Death P.A.C.T. Again
- Tree: Yah!
[Tree throws the battery down to Black Hole. It is not eaten; it only lands next to him.]
- Black Hole: Huh? [realizing] Oh, they, probably want me to fly up.
[View of the elevator racing against Black Hole, until...]
[The Strongest Team on Earth leave the elevator.]
- Two: The Strongest Team on Earth is safe! ["is safe", "are safe", "es safe", "är safe"... whatever.] So, Death P.A.C.T. Again loses, and they'll be up for elimination.
- Lightning: Noooo! It's all my fault.
- Fanny: But none of us heard Two say that extra rule!
- Bell: Fanny is right! It's Two's fault our teams did so bad!
- Two: Well, I think you guys should stop projecting the blame onto me!
- Bell: I think you should start projecting your voice!
- Two: Wait!
[Mutiny and chaos, ending with Grassy stomping on Two's head.]
- Two: Noooooooooooooo!
- Two: Vote in the comments using the letter and square brackets for who you don't want to be eliminated. That's right! Vote for who you want to stay! The person with the least ["least", "fewest", "moins de", "saishō"... whatever.] votes will leave the show!
[Roll credits: We see who did what in the episode and who voices everyone. On the bottom are this episode's recommended characters dancing to happy music. This is something that will last until the very end of the series.]
- Stapy: Ow.
- Liy: Get up, Stapy, it's time for Plan B! Every second counts, so let's hurry!
- Stapy: Right. Hup!
[Stapy topples the tower that had been made in BFB 16. A bunch of objects, including Roboty and Firey Jr., tumble down. Four and X make a cameo here in the BFB universe. Four's edge suddenly becomes less rounded.]
- Four: M'nep!
[Liy and Stapy enter the EXIT classroom, which appears to have not been there before.
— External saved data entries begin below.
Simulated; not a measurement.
{"formula": "Na2HgF6", "space_group": "Pnnm", "property": "magnetic ground state among collinear orders", "method": {"name": "r²SCAN", "program": "dft", "known_error": "On insulators without a U in our tests, it told rightly whether a magnet has a net moment or is an antiferromagnet in 124 of 135, missed measured ordered moments by 0.4 μB on average, and gave an order to 9 of 22 that really have none. Its competing phases and elements may have used any of our builds. Put on one zero, their energies agreed within 0.13 meV per atom in nine of ten, but about one magnetic run in fifty ended in another state."}, "notes": ["The moments are spins alone, and a site's is that within a sphere whose radius is about 0.4 of its atom's shortest bond.", "A label such as F1 counts that element's sites, in the structure's order.", "The values with spin–orbit coupling rest on a further run, with no atom moved and the spins started along c. All the others leave it out.", "The gap of a halide in r²SCAN is typically 25 to 35% too narrow, by our tests."], "caution": "Some of these results are doubtful; see the notes after them.", "structure": {"cell": {"a": 5.166, "b": 5.854, "c": 9.423}, "sites": [["Na", "4e", 0, 0, 0.1886], ["Hg", "2c", 0, 0.5, 0], ["F", "4g", 0.2005, 0.1925, 0], ["F", "8h", 0.2161, 0.6568, 0.1585]], "relaxed_in": "r²SCAN", "starting_structure": "a calculated one from the Alexandria database"}, "values": {"magnetic_order": "ferromagnetic", "kind_of_order_is_decided_in_this_method": true, "net_moment_μB_per_formula_unit": 2.0, "magnetisation_T": 0.16, "site_moments_μB": {"Hg": 0.58, "F1": 0.24, "F2": 0.23}, "with_spin_orbit": {"sizes_of_spin_moments_μB": {"Hg": 0.58, "F": 0.23}, "net_spin_moment_μB_per_formula_unit": 1.96}, "without_it_on_the_same_k_points": {"sizes_of_spin_moments_μB": {"Hg": 0.58, "F": 0.24}, "net_spin_moment_μB_per_formula_unit": 2.0}, "list_of_orders": [{"order": "parallel spins", "energy_meV_per_magnetic_atom": 0}, {"order": "spins opposed in all of the Hg–Hg pairs at 5.17 Å, none at 5.85 Å and half at 6.12 Å", "energy_meV_per_magnetic_atom": 1.4}, {"order": "spins opposed in none of the Hg–Hg pairs at 5.17 Å, none at 5.85 Å and half at 6.12 Å", "energy_meV_per_magnetic_atom": 1.4}, {"order": "spins opposed in none of the Hg–Hg pairs at 5.17 Å, all at 5.85 Å and half at 6.12 Å", "energy_meV_per_magnetic_atom": 1.8}]}, "ground_state": {"method": "r²SCAN", "program": "dft", "energy_above_hull_meV_per_atom": 20}, "notes_on_the_results": {"notes": ["By their coarse meshes of k-points, the list's energies can be several meV off.", "This is the lowest state found from seven collinear starts. The list's distances and energies, per Hg, are from rougher runs with fewer k-points, on the structure relaxed from parallel spins. With the full k-points, and relaxed only where that promised a gain, the best other state of short period (spins opposed in all of the pairs at 5.17 Å, all at 5.85 Å and half at 6.12 Å) lies 2.0 meV per Hg higher. An order that turns over less often, as with two layers up and two down, or unevenly, as with one spin in four, lies closer to parallel spins, at +1.4 meV per Hg with the full k-points, but isn't counted as the best other state. At least one more order whose period is longer than the shortest in its direction lies closer too, and isn't counted either. The list leaves out further states, from +2.0 up."]}}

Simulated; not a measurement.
{"formula": "NaAuS", "space_group": "Ccce", "property": "band gap", "method": {"name": "HSE06, without phonons or spin–orbit coupling, but for the values that name the coupling", "program": "dft", "known_error": "In our tests on 150 semiconductors to which it gave 1 to 4 eV, HSE06 missed the measured gap by 0.3 eV on average, and was up to about 1 eV too narrow in ionic ones."}, "notes": ["HSE06's band edges were sought on its k-mesh, at points where the ground state's bands lie at or near their edges, and where its own levels pointed to a narrower gap. So a place that symmetry doesn't fix is usually taken from those bands, and is only rough.", "The change that spin–orbit coupling makes to the gap is from HSE06 made self-consistent with it.", "In our tests on 16 gaps under 4 eV, HSE06 with the coupling was 0.2 eV narrower than measured on average, and it can be 1 eV narrower in an ionic crystal.", "Coordinates of k are in the reciprocal axes of the conventional cell."], "structure": {"origin_choice": 2, "cell": {"a": 14.696, "b": 21.18, "c": 7.095}, "sites": [["Na", "8e", 0.247, 0.25, 0.25], ["Na", "8f", 0, 0.1369, 0.25], ["Na", "16i", 0.188, 0.065, 0.0859], ["Au", "8d", 0, 0, 0], ["Au", "8g", 0, 0.25, 0.5291], ["Au", "16i", 0.1223, 0.1268, 0.7199], ["S", "16i", 0.1293, 0.0607, 0.4609], ["S", "16i", 0.1295, 0.1878, 0.9912]], "relaxed_in": "r²SCAN", "starting_structure": "a calculated one from the Materials Project"}, "values": {"band_gap_eV": 3.16, "gap_type": "indirect", "valence_top_at": "near k = (0, 1, 0.42)", "conduction_bottom_at": "Γ", "least_direct_gap_eV": 3.3, "least_direct_gap_at": "Γ", "band_gap_with_spin_orbit_eV": 3.11, "least_direct_gap_with_spin_orbit_eV": 3.18}, "ground_state": {"method": "r²SCAN", "program": "dft", "energy_above_hull_meV_per_atom": 0, "band_gap_eV": 2.51, "band_gap_with_spin_orbit_eV": 2.46, "magnetic_order": "none"}, "run_times": {"this_property": ["HSE06 single point with band energies (48 atoms, 9 k-points, bands at 1 k-point): 28 s on 32 vCPUs (AMD EPYC).", "HSE06+SOC single point with band energies (48 atoms, 9 k-points, bands at 1 k-point): 3.9 min on 32 vCPUs (AMD EPYC).", "Together these used 2.3 vCPU-hours."]}}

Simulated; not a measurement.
{"formula": "Ag2Nb(S2)(P2S6)", "space_group": "Pnma", "property": "a calculation that gave no result", "of": "each d shell's own U and V, and the gap and moments with them", "method": {"name": "linear response for U and V in r²SCAN, starting from the crystal as relaxed in r²SCAN", "program": "dft", "settings": {"element": "Nb"}, "in_general": "U, the repulsion within a d shell, and V, that with the ligands' p shells, come from their occupations' response to shifted levels, self-consistently in r²SCAN, on the ground state's structure and magnetic order. A U belongs to its functional and orbitals, here the 2+ ions'. Gaps missed measured ones by 0.4 eV on average in chlorides, bromides and chalcogenides, and 1 in oxides. MnF₂'s is over 3 eV too narrow. The DFT code calculates the states, their responses and each U and V. Our own scripts take means, gaps and orbitals' shares from its outputs, and the middle of any V that it gives only as a range."}, "notes": ["Its times may leave out other runs that it had begun."], "structure": {"cell": {"a": 12.395, "b": 26.633, "c": 6.813}, "sites": [["Ag", "8d", 0.0819, 0.0552, -0.0039], ["Ag", "8d", 0.1559, 0.0395, 0.5436], ["Nb", "8d", 0.1385, 0.696, 0.9753], ["P", "8d", 0.1128, 0.6064, 0.3172], ["P", "8d", 0.1646, 0.6073, 0.6352], ["S", "4c", 0.0268, 0.25, 0.049], ["S", "4c", 0.1963, 0.25, 0.5051], ["S", "4c", 0.2911, 0.25, 0.7453], ["S", "4c", 0.4335, 0.25, 0.2084], ["S", "8d", 0.0136, 0.6644, 0.2591], ["S", "8d", 0.0284, 0.6215, 0.7892], ["S", "8d", 0.0373, 0.538, 0.2902], ["S", "8d", 0.2469, 0.541, 0.6813], ["S", "8d", 0.2373, 0.166, 0.1872], ["S", "8d", 0.2475, 0.6206, 0.1576]], "relaxed_in": "r²SCAN", "starting_structure": "a measured one from the Crystallography Open Database"}, "notes_on_the_results": {"notes": ["The calculation needed more memory than a run is given here."]}, "run_times": {"this_calculation": ["r²SCAN+U+V self-consistent Hubbard parameters by DFPT with ground states and bands, out of memory (104 atoms, 2 k-points, 2-point q-mesh): 27 min on 60 vCPUs (AMD EPYC)."]}}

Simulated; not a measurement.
{"formula": "NaSn4(PO4)3", "space_group": "R3c", "property": "elastic stiffness", "method": {"name": "r²SCAN, from the stresses under strains of about 1% with the atoms relaxed, at 0 K", "program": "dft", "known_error": "In our tests of r²SCAN on semiconductors and insulators without moments, the bulk modulus was typically 6% from the measured one (167 crystals), and the shear modulus 4%, mostly too high (57)."}, "notes": ["The constants are the independent ones, in Voigt's notation, with x along a and y in the plane of a and b.", "The first three moduli are a polycrystal's, as Hill's means of Reuss's and Voigt's bounds, and they give the sound speeds and the Debye temperature. The hydrostatic bulk modulus is a single crystal's, in the limit of zero pressure. The minimum conductivity is Cahill's estimate of what vibrations alone would carry in the same solid fully disordered, at high temperature, and isn't the crystal's.", "An elastically stable crystal can still have unstable vibrations.", "The values leave out spin–orbit coupling.", "The remaining notes are on the crystal's structure and ground state.", "The gap in r²SCAN is typically 20 to 30% too narrow, by our tests."], "values": {"bulk_modulus_GPa": 17.5, "shear_modulus_GPa": 13.7, "young_modulus_GPa": 32.7, "poisson_ratio": 0.19, "elastically_stable": true, "elastic_constants_GPa": {"C11": 36.3, "C12": 7.8, "C13": 7.0, "C33": 41.9, "C44": 13.0, "C14": 3.7}, "density_g_per_cm3": 3.98, "hydrostatic_bulk_modulus_GPa": 17.5, "bulk_modulus_bounds_GPa": [17.5, 17.5], "shear_modulus_bounds_GPa": [13.2, 14.2], "universal_anisotropy_index": 0.39, "bulk_over_shear_modulus": 1.28, "young_moduli_along_x_y_z_GPa": [32.3, 32.3, 39.7], "linear_compressibilities_along_x_y_z_per_TPa": [19.9, 19.9, 17.2], "longitudinal_sound_speed_km_per_s": 3.0, "transverse_sound_speed_km_per_s": 1.86, "mean_sound_speed_km_per_s": 2.05, "debye_temperature_K": 240, "minimum_lattice_thermal_conductivity_W_per_m_K": 0.58}, "measured": ["Measured: density 4.099 g/cm³ (calculated from X-ray cell, X-ray diffraction)."], "structure": {"cell": {"a": 9.649, "c": 24.315}, "sites": [["Na", "6a", 0, 0, 0.0028], ["Sn", "6a", 0, 0, 0.1489], ["Sn", "18b", 0.1382, 0.406, 0.4479], ["P", "18b", 0.005, 0.4553, 0.2421], ["O", "18b", 0.0228, 0.4821, 0.6865], ["O", "18b", 0.0453, 0.4371, 0.5662], ["O", "18b", 0.1491, 0.4019, 0.1183], ["O", "18b", 0.1718, 0.4901, 0.2612]], "relaxed_in": "r²SCAN", "starting_structure": "a measured one from the Crystallography Open Database"}, "ground_state": {"method": "r²SCAN", "program": "dft", "energy_above_hull_meV_per_atom": 0, "magnetic_order": "none"}, "run_times": {"this_property": ["r²SCAN relaxation in a fixed cell for the elastic constants, 5 runs (40 atoms, 3×3×3 k-mesh): from 34 s (4 steps) to 92 s (7 steps) on 16 vCPUs (AMD EPYC), summing to 5.1 min."]}}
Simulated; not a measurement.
{"formula": "Sc3Zr2Bi3", "space_group": "P6_3/mcm", "property": "electric field gradients and quadrupole couplings", "method": {"name": "r²SCAN", "program": "dft", "known_error": "In our tests on 74 crystals, 83 quadrupole couplings of various elements lay typically 10% from the measured ones, and within 25% four times in five, though small ones can be far off."}, "notes": ["The gradients are for atoms at rest. Vzz is the tensor's principal value of largest size. A coupling is the size of eQVzz/h, for the isotope's tabulated quadrupole moment Q (Stone, IAEA, INDC(NDS)-0833, 2021, and for Bi arXiv:2503.19488). The gradients are calculated with harder PAW data than usual, which can change the gradients at elements other than Bi by about a tenth.", "Spin–orbit coupling is left out, which can move the gradients at and beside Bi. In our tests it moved some heavy elements' by next to nothing, and Bi's in Bi₂Se₃ by over half."], "caution": "Some of these results are doubtful; see the notes after them.", "structure": {"cell": {"a": 8.695, "c": 5.924}, "sites": [["Sc", "6g", 0.2564, 0, 0.25], ["Zr", "4d", "1/3", "2/3", 0], ["Bi", "6g", 0.6195, 0, 0.25]], "relaxed_in": "r²SCAN", "starting_structure": "a calculated one from the Alexandria database"}, "values": {"sites": {"Sc": {"Vzz_1e21_V_per_m2": -1.94, "asymmetry": 0.22, "isotope": "45Sc", "quadrupole_coupling_size_MHz": 10.3, "highest_NQR_line_MHz": 2.2}, "Zr": {"Vzz_1e21_V_per_m2": -1.45, "asymmetry": 0.0, "isotope": "91Zr", "quadrupole_coupling_size_MHz": 6.17, "highest_NQR_line_MHz": 1.85}, "Bi": {"Vzz_1e21_V_per_m2": 13.4, "asymmetry": 0.7, "Vzz_axis": "along c", "isotope": "209Bi", "quadrupole_coupling_size_MHz": 136, "highest_NQR_line_MHz": 21.8}}}, "ground_state": {"method": "r²SCAN", "program": "dft", "energy_above_hull_meV_per_atom": 36, "magnetic_order": "none"}, "notes_on_the_results": {"notes": ["By Löwdin's projections, Bi's p orbital along the axis of Vzz holds 1.27 electrons, and the two across it 1.30 each on average. These counts move charge from anions to cations, so they compare only between sites with like neighbours, and to about 0.03 electron. In our tests an imbalance of under 0.2 electron followed the gradient poorly.", "At Sc and Zr, a coarser mesh of k-points may change the gradient by up to a quarter, or by 0.04 × 10²¹ V/m² where it is small."]}, "run_times": {"this_property": ["r²SCAN single point with electric field gradients (16 atoms, 704 k-points, 800 eV cutoff): 39 s on 16 vCPUs (AMD EPYC).", "r²SCAN single point with electric field gradients (16 atoms, 324 k-points, 800 eV cutoff): 85 s on 4 vCPUs (AMD EPYC).", "r²SCAN single point (16 atoms, 324 k-points): 59 s on 4 vCPUs (AMD EPYC).", "Together these used 20 vCPU-minutes."]}}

The other EXITers get up, apparently from their months-long nap.]
- Pencil: Ah, huh?
[Inside the classroom, which now emits a golden-ish glow, Liy pries the wooden boards off the door that she had wanted to open so strongly before as Stapy watches.]
- Liy: Huunnnh!
- Pencil: What are you two doing?
- Liy: I didn't even get to take a peek before Four caught me and boarded it up. I won't hesitate this time.
[Liy uses the staple from BFB 11 to pick the lock. It works and the door opens, making a freaky noise. We are suddenly led to a white background with the words "To be continued" on it.]
- I would have put "Don't do anything, right" in brackets as an alternative title. I can't imagine making episode titles that long any more, at least not since "How to Go on Holiday Back and Forth with Your Rich Boyfriend in the Duration Between Sixteen and Six Hours".